EXERCISE TEXT:
Abstract
This paper accomplishes two related goals. Firstly, it presents version 1.1 of the Interstate War Data (IWD) data set. IWD is a data set of all interstate wars, using Correlates of War (COW) rules but improving on COW by repairing the high number of coding errors in COW and more accurately and precisely treating multilateral wars. IWD 1.1 makes important improvements over IWD 1.0, such as describing interstate wars and war participants previously neglected by COW and IWD 1.0 and extending the temporal range forward to 2013. It also is the first data set to provide a systematic list of all interstate wars back to 1816 with at least 500 battle deaths (COW and IWD 1.0 only listed those conflicts with at least 1000 battle deaths). Secondly, the paper discusses important issues in collecting data on interstate wars, especially collecting reliable data on battle dead. Battle dead data are critical both for constructing data sets and for testing hypotheses, but frequently battle dead estimates vary widely, and come from sources of varying quality. The paper discusses the importance of using reliable sources, and in particular of minimizing reliance on military encyclopedias.
Keywords
Within international relations, explaining the causes, prosecution, outcomes, and effects of interstate wars remains critically important. Doing so requires accurate data. Reiter et al. (2016) described new data on interstate wars, the Interstate War Data (IWD) data set, version 1.0. Building on the Correlates of War (COW) data set, the most widely used data set on interstate war, IWD reduced coding errors in COW and provided more precise information on who fought whom within multilateral wars, while employing COW coding rules. This note introduces IWD version 1.1, describing its improvements over past data sets. The improvements not only demonstrate the importance of collecting accurate interstate war data, but also highlight larger issues in interstate war data collection.

WHAT YOU HAVE TO DO: From the text on interstate war data, list the four aspects of interstate wars whose explanation "remains critically important" within international relations.

GIVEN RECORDS:

# The melt: density, structure, diffusion, conductivity and viscosity: Al2ZnW3O13, polymorph F2

The nominal charges in Al2ZnW3O13 are Al +3, Zn +2, W +6 and O -2.

Classical molecular dynamics of the melt in a learned interatomic potential, with diffusion from mean squared displacements and viscosity from the Green–Kubo relation. A melt has no memory of a polymorph, so this holds for the composition. The box holds 304 atoms for 82 ps, so the melt cannot part into two liquids or lose a gas as a real one might, and diffusion in so small a box is somewhat too slow. The nuclei are classical, and the potential has no explicit electrons.

A box of 304 atoms was melted at 2560 K and drawn out into a cube. Copies were run at 1.05, 1.2 and 1.35 times 1710 K, from which a slab of polymorph F2 showed signs of melting beside its melt in the runs on the crystal. The melting point may lie well below that. Each settled for 12 ps and was measured for 20 ps at zero pressure, and then ran for 50 ps at its mean volume with a weak thermostat. The time step was 2 fs.

A run is left out if it swelled to over 2.5 times the volume of the crystal at rest, as when something boils off, or if its volume drifted steadily by over 6% from the first three tenths of the measured stretch to the last three. So is any run hotter than one that swelled.

| T (K) | Volume over the crystal's | Drift (%) | Kept |
| --- | --- | --- | --- |
| 1800 | 1.45 ± 0.01 | 1.0 | yes |
| 2050 | 1.52 ± 0.03 | 2.6 | yes |
| 2310 | 1.54 ± 0.05 | 6.2 | no |

## Density and heat capacity

The enthalpy is measured from the crystal at rest, whose volume is 11.40 Å³ per atom. Errors are from five blocks, and are doubled, since a melt's blocks are correlated. The density is 1.66054 × 46.255/V, where 46.255 is the mean atomic mass.

| T set (K) | T found (K) | Enthalpy (meV/atom) | V (Å³/atom) | Density (g/cm³) |
| --- | --- | --- | --- | --- |
| 1800 | 1810 | 613.3 ± 7.4 | 16.56 ± 0.06 | 4.638 ± 0.018 |
| 2050 | 2061 | 692.5 ± 6.3 | 17.36 ± 0.35 | 4.424 ± 0.090 |

A melt that is still settling, or boiling, shows a drift. These are successive tenths of each measured stretch, as the enthalpy and V.

| Tenth | 1800 K | 2050 K |
| --- | --- | --- |
| 1 | 595.4, 16.37 | 691.5, 17.43 |
| 2 | 608.0, 16.56 | 707.9, 17.39 |
| 3 | 611.5, 16.33 | 701.6, 17.08 |
| 4 | 631.9, 16.83 | 698.3, 17.10 |
| 5 | 615.7, 16.51 | 674.3, 17.35 |
| 6 | 624.1, 16.51 | 694.9, 16.72 |
| 7 | 606.0, 16.74 | 687.1, 17.25 |
| 8 | 610.9, 16.55 | 694.8, 17.23 |
| 9 | 618.7, 16.45 | 694.0, 17.89 |
| 10 | 610.9, 16.74 | 680.5, 18.15 |

A straight line's slope is Σ (T − T̄) y / Σ (T − T̄)², with the temperatures found, and its error is from the points' errors or their scatter, whichever is larger. With y = ln V the expansion is 5.92/31500 = 188 ± 83 × 10⁻⁶/K, and with y the enthalpy the heat capacity is 9933/31500 = 0.3153 meV/K per atom, or 3.66 ± 0.45 k.

## Structure

g(r) is the density of one element's atoms at a distance r from another's, over their mean density. It was gathered in steps of 0.05 Å, and is printed in steps of 0.1 Å from the first that isn't empty.

At 1800 K:

| r (Å) | O–O | O–Al | O–Zn | O–W | Al–Al | Al–Zn | Al–W | Zn–Zn | Zn–W | W–W |
| --- | --- | --- | --- | --- | --- | --- | --- | --- | --- | --- |
| 1.45 | 0 | 0.01 | 0 | 0 | 0 | 0 | 0 | 0 | 0 | 0 |
| 1.55 | 0 | 0.60 | 0 | 0.07 | 0 | 0 | 0 | 0 | 0 | 0 |
| 1.65 | 0 | 4.76 | 0.26 | 2.86 | 0 | 0 | 0 | 0 | 0 | 0 |
| 1.75 | 0 | 8.26 | 1.58 | 9.75 | 0 | 0 | 0 | 0 | 0 | 0 |
| 1.85 | 0 | 6.24 | 3.86 | 7.66 | 0 | 0 | 0 | 0 | 0 | 0 |
| 1.95 | 0 | 2.80 | 4.55 | 2.74 | 0 | 0 | 0 | 0 | 0 | 0 |
| 2.05 | 0 | 1.19 | 3.22 | 0.98 | 0 | 0 | 0 | 0 | 0 | 0 |
| 2.15 | 0.04 | 0.53 | 2.11 | 0.52 | 0 | 0 | 0 | 0 | 0 | 0 |
| 2.25 | 0.16 | 0.23 | 1.28 | 0.32 | 0.01 | 0 | 0 | 0 | 0 | 0 |
| 2.35 | 0.43 | 0.20 | 0.90 | 0.22 | 0.03 | 0.01 | 0 | 0.04 | 0 | 0 |
| 2.45 | 0.81 | 0.13 | 0.67 | 0.19 | 0.13 | 0.13 | 0 | 0 | 0 | 0 |
| 2.55 | 1.39 | 0.14 | 0.49 | 0.16 | 0.24 | 0.27 | 0.01 | 0.04 | 0.02 | 0 |
| 2.65 | 1.95 | 0.15 | 0.47 | 0.14 | 0.79 | 0.65 | 0.05 | 0.11 | 0.08 | 0 |
| 2.75 | 2.38 | 0.15 | 0.43 | 0.15 | 0.93 | 0.98 | 0.21 | 0.39 | 0.18 | 0 |
| 2.85 | 2.50 | 0.18 | 0.45 | 0.16 | 1.15 | 1.32 | 0.49 | 0.55 | 0.32 | 0.02 |
| 2.95 | 2.27 | 0.23 | 0.42 | 0.20 | 1.68 | 1.71 | 0.90 | 0.86 | 0.79 | 0.03 |
| 3.05 | 1.91 | 0.31 | 0.49 | 0.27 | 2.10 | 1.82 | 1.29 | 1.24 | 1.17 | 0.11 |
| 3.15 | 1.44 | 0.39 | 0.49 | 0.35 | 2.71 | 1.90 | 2.12 | 0.96 | 1.77 | 0.19 |
| 3.25 | 1.13 | 0.53 | 0.56 | 0.41 | 2.76 | 2.00 | 2.76 | 1.16 | 2.33 | 0.33 |
| 3.35 | 0.93 | 0.61 | 0.66 | 0.54 | 2.27 | 1.74 | 3.62 | 1.20 | 2.91 | 0.45 |
| 3.45 | 0.78 | 0.75 | 0.78 | 0.64 | 1.30 | 1.55 | 4.05 | 0.82 | 3.24 | 0.51 |
| 3.55 | 0.73 | 0.85 | 0.75 | 0.77 | 0.80 | 1.19 | 3.29 | 0.91 | 3.18 | 0.80 |
| 3.65 | 0.71 | 0.98 | 0.88 | 0.85 | 0.43 | 0.81 | 2.03 | 1.04 | 2.83 | 0.95 |
| 3.75 | 0.68 | 1.08 | 0.94 | 0.99 | 0.24 | 0.66 | 1.14 | 0.66 | 2.14 | 1.03 |
| 3.85 | 0.67 | 1.22 | 1.03 | 1.11 | 0.20 | 0.52 | 0.66 | 0.63 | 1.45 | 0.88 |
| 3.95 | 0.67 | 1.33 | 1.14 | 1.19 | 0.20 | 0.45 | 0.51 | 0.61 | 1.16 | 0.87 |
| 4.05 | 0.66 | 1.50 | 1.19 | 1.31 | 0.22 | 0.44 | 0.44 | 0.35 | 0.94 | 0.84 |
| 4.15 | 0.69 | 1.52 | 1.28 | 1.37 | 0.23 | 0.47 | 0.49 | 0.36 | 0.82 | 0.85 |
| 4.25 | 0.70 | 1.58 | 1.42 | 1.45 | 0.30 | 0.54 | 0.52 | 0.54 | 0.66 | 0.96 |
| 4.35 | 0.73 | 1.57 | 1.40 | 1.44 | 0.37 | 0.58 | 0.60 | 0.75 | 0.72 | 1.02 |
| 4.45 | 0.78 | 1.56 | 1.38 | 1.41 | 0.50 | 0.68 | 0.64 | 0.69 | 0.73 | 1.07 |
| 4.55 | 0.84 | 1.43 | 1.40 | 1.38 | 0.53 | 0.68 | 0.70 | 0.67 | 0.79 | 1.25 |
| 4.65 | 0.90 | 1.29 | 1.38 | 1.30 | 0.66 | 0.73 | 0.77 | 0.65 | 0.82 | 1.30 |
| 4.75 | 0.97 | 1.12 | 1.31 | 1.17 | 0.75 | 0.74 | 0.82 | 0.57 | 0.82 | 1.23 |
| 4.85 | 1.04 | 0.98 | 1.20 | 1.06 | 0.87 | 0.83 | 0.90 | 0.65 | 0.76 | 1.37 |
| 4.95 | 1.12 | 0.83 | 1.04 | 0.98 | 0.88 | 1.04 | 0.97 | 0.66 | 0.83 | 1.36 |
| 5.05 | 1.19 | 0.75 | 0.96 | 0.91 | 1.00 | 1.00 | 1.01 | 0.86 | 0.82 | 1.31 |
| 5.15 | 1.22 | 0.72 | 0.84 | 0.87 | 0.98 | 1.07 | 0.97 | 0.74 | 0.88 | 1.34 |
| 5.25 | 1.25 | 0.71 | 0.83 | 0.83 | 1.18 | 1.13 | 1.00 | 0.93 | 0.87 | 1.34 |
| 5.35 | 1.25 | 0.71 | 0.80 | 0.84 | 1.18 | 1.13 | 1.07 | 0.95 | 0.90 | 1.30 |
| 5.45 | 1.25 | 0.72 | 0.77 | 0.83 | 1.18 | 1.23 | 1.07 | 1.01 | 0.94 | 1.36 |
| 5.55 | 1.23 | 0.77 | 0.83 | 0.83 | 1.24 | 1.29 | 1.06 | 0.84 | 0.93 | 1.31 |
| 5.65 | 1.17 | 0.78 | 0.80 | 0.86 | 1.13 | 1.29 | 1.08 | 1.07 | 0.94 | 1.26 |
| 5.75 | 1.11 | 0.80 | 0.82 | 0.88 | 1.26 | 1.28 | 1.00 | 0.94 | 0.98 | 1.17 |
| 5.85 | 1.06 | 0.86 | 0.84 | 0.91 | 1.26 | 1.30 | 1.03 | 1.04 | 1.05 | 1.17 |
| 5.95 | 1.00 | 0.91 | 0.89 | 0.95 | 1.31 | 1.29 | 1.05 | 1.17 | 1.05 | 1.13 |

At 2050 K:

| r (Å) | O–O | O–Al | O–Zn | O–W | Al–Al | Al–Zn | Al–W | Zn–Zn | Zn–W | W–W |
| --- | --- | --- | --- | --- | --- | --- | --- | --- | --- | --- |
| 1.45 | 0 | 0.01 | 0 | 0 | 0 | 0 | 0 | 0 | 0 | 0 |
| 1.55 | 0 | 0.79 | 0 | 0.09 | 0 | 0 | 0 | 0 | 0 | 0 |
| 1.65 | 0 | 4.81 | 0.28 | 3.17 | 0 | 0 | 0 | 0 | 0 | 0 |
| 1.75 | 0 | 8.46 | 1.98 | 9.97 | 0 | 0 | 0 | 0 | 0 | 0 |
| 1.85 | 0 | 6.01 | 4.05 | 7.91 | 0 | 0 | 0 | 0 | 0 | 0 |
| 1.95 | 0 | 3.07 | 4.28 | 2.90 | 0 | 0 | 0 | 0 | 0 | 0 |
| 2.05 | 0.01 | 1.34 | 3.11 | 0.96 | 0 | 0 | 0 | 0 | 0 | 0 |
| 2.15 | 0.04 | 0.59 | 2.17 | 0.49 | 0.01 | 0 | 0 | 0 | 0 | 0 |
| 2.25 | 0.16 | 0.32 | 1.33 | 0.32 | 0 | 0.01 | 0 | 0 | 0 | 0 |
| 2.35 | 0.42 | 0.18 | 0.95 | 0.21 | 0.04 | 0.08 | 0 | 0 | 0.01 | 0 |
| 2.45 | 0.82 | 0.16 | 0.67 | 0.17 | 0.18 | 0.11 | 0 | 0.04 | 0 | 0 |
| 2.55 | 1.32 | 0.13 | 0.57 | 0.15 | 0.52 | 0.36 | 0 | 0.08 | 0.04 | 0 |
| 2.65 | 1.89 | 0.15 | 0.44 | 0.13 | 0.91 | 0.60 | 0.06 | 0.30 | 0.13 | 0 |
| 2.75 | 2.33 | 0.18 | 0.41 | 0.15 | 1.27 | 0.90 | 0.14 | 0.21 | 0.23 | 0 |
| 2.85 | 2.45 | 0.22 | 0.40 | 0.17 | 1.68 | 1.12 | 0.36 | 0.64 | 0.43 | 0.01 |
| 2.95 | 2.33 | 0.25 | 0.42 | 0.18 | 2.16 | 1.45 | 0.77 | 0.75 | 0.64 | 0.05 |
| 3.05 | 1.94 | 0.31 | 0.45 | 0.26 | 2.69 | 1.42 | 1.35 | 0.93 | 1.17 | 0.12 |
| 3.15 | 1.53 | 0.39 | 0.50 | 0.33 | 3.26 | 1.52 | 1.95 | 0.87 | 1.69 | 0.17 |
| 3.25 | 1.17 | 0.51 | 0.55 | 0.41 | 3.00 | 1.50 | 2.86 | 0.82 | 2.36 | 0.40 |
| 3.35 | 0.94 | 0.62 | 0.63 | 0.52 | 2.87 | 1.36 | 3.47 | 0.58 | 2.90 | 0.46 |
| 3.45 | 0.79 | 0.75 | 0.70 | 0.62 | 1.80 | 1.22 | 3.78 | 0.88 | 3.39 | 0.61 |
| 3.55 | 0.73 | 0.84 | 0.78 | 0.73 | 0.93 | 0.97 | 3.23 | 0.90 | 3.55 | 0.77 |
| 3.65 | 0.71 | 0.95 | 0.91 | 0.86 | 0.55 | 0.68 | 2.18 | 0.73 | 3.00 | 0.84 |
| 3.75 | 0.68 | 1.10 | 0.96 | 0.92 | 0.37 | 0.76 | 1.15 | 0.69 | 2.31 | 0.94 |
| 3.85 | 0.67 | 1.19 | 1.02 | 1.08 | 0.27 | 0.57 | 0.73 | 0.37 | 1.65 | 0.83 |
| 3.95 | 0.69 | 1.32 | 1.09 | 1.16 | 0.21 | 0.55 | 0.53 | 0.45 | 1.22 | 0.78 |
| 4.05 | 0.67 | 1.44 | 1.20 | 1.29 | 0.30 | 0.46 | 0.45 | 0.53 | 1.05 | 0.78 |
| 4.15 | 0.69 | 1.51 | 1.25 | 1.33 | 0.28 | 0.55 | 0.48 | 0.44 | 0.77 | 0.80 |
| 4.25 | 0.69 | 1.59 | 1.34 | 1.43 | 0.36 | 0.52 | 0.56 | 0.48 | 0.73 | 0.89 |
| 4.35 | 0.74 | 1.59 | 1.37 | 1.42 | 0.41 | 0.57 | 0.56 | 0.48 | 0.76 | 0.96 |
| 4.45 | 0.78 | 1.55 | 1.44 | 1.39 | 0.48 | 0.76 | 0.68 | 0.76 | 0.65 | 1.09 |
| 4.55 | 0.84 | 1.51 | 1.41 | 1.35 | 0.48 | 0.88 | 0.70 | 0.81 | 0.65 | 1.19 |
| 4.65 | 0.89 | 1.35 | 1.38 | 1.27 | 0.58 | 0.83 | 0.73 | 0.58 | 0.71 | 1.23 |
| 4.75 | 0.97 | 1.13 | 1.27 | 1.18 | 0.71 | 0.98 | 0.79 | 0.65 | 0.70 | 1.30 |
| 4.85 | 1.03 | 1.01 | 1.24 | 1.09 | 0.77 | 0.98 | 0.87 | 0.85 | 0.73 | 1.32 |
| 4.95 | 1.09 | 0.86 | 1.07 | 1.01 | 0.78 | 1.07 | 0.92 | 0.72 | 0.74 | 1.42 |
| 5.05 | 1.15 | 0.75 | 0.97 | 0.94 | 0.94 | 1.07 | 0.92 | 0.97 | 0.72 | 1.40 |
| 5.15 | 1.20 | 0.71 | 0.88 | 0.90 | 0.87 | 1.09 | 0.99 | 1.00 | 0.82 | 1.31 |
| 5.25 | 1.23 | 0.69 | 0.84 | 0.88 | 0.94 | 1.17 | 0.97 | 0.98 | 0.74 | 1.27 |
| 5.35 | 1.27 | 0.68 | 0.83 | 0.85 | 1.06 | 1.24 | 1.04 | 1.08 | 0.81 | 1.34 |
| 5.45 | 1.22 | 0.70 | 0.81 | 0.84 | 1.06 | 1.18 | 1.07 | 1.22 | 0.84 | 1.32 |
| 5.55 | 1.20 | 0.73 | 0.78 | 0.85 | 1.22 | 1.27 | 1.08 | 1.26 | 0.86 | 1.31 |
| 5.65 | 1.17 | 0.77 | 0.81 | 0.87 | 1.23 | 1.26 | 1.10 | 1.12 | 0.93 | 1.29 |
| 5.75 | 1.12 | 0.80 | 0.82 | 0.89 | 1.18 | 1.37 | 1.09 | 1.09 | 0.92 | 1.21 |
| 5.85 | 1.06 | 0.84 | 0.82 | 0.92 | 1.25 | 1.39 | 1.08 | 1.20 | 0.95 | 1.24 |
| 5.95 | 1.03 | 0.90 | 0.90 | 0.94 | 1.21 | 1.38 | 1.06 | 1.15 | 0.93 | 1.14 |

The radial distribution of each pair of elements in molten Al2ZnW3O13, at 1800 and 2050 K.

RESPONSE FOR THIS EXERCISE:
- causes
- prosecution
- outcomes
- effects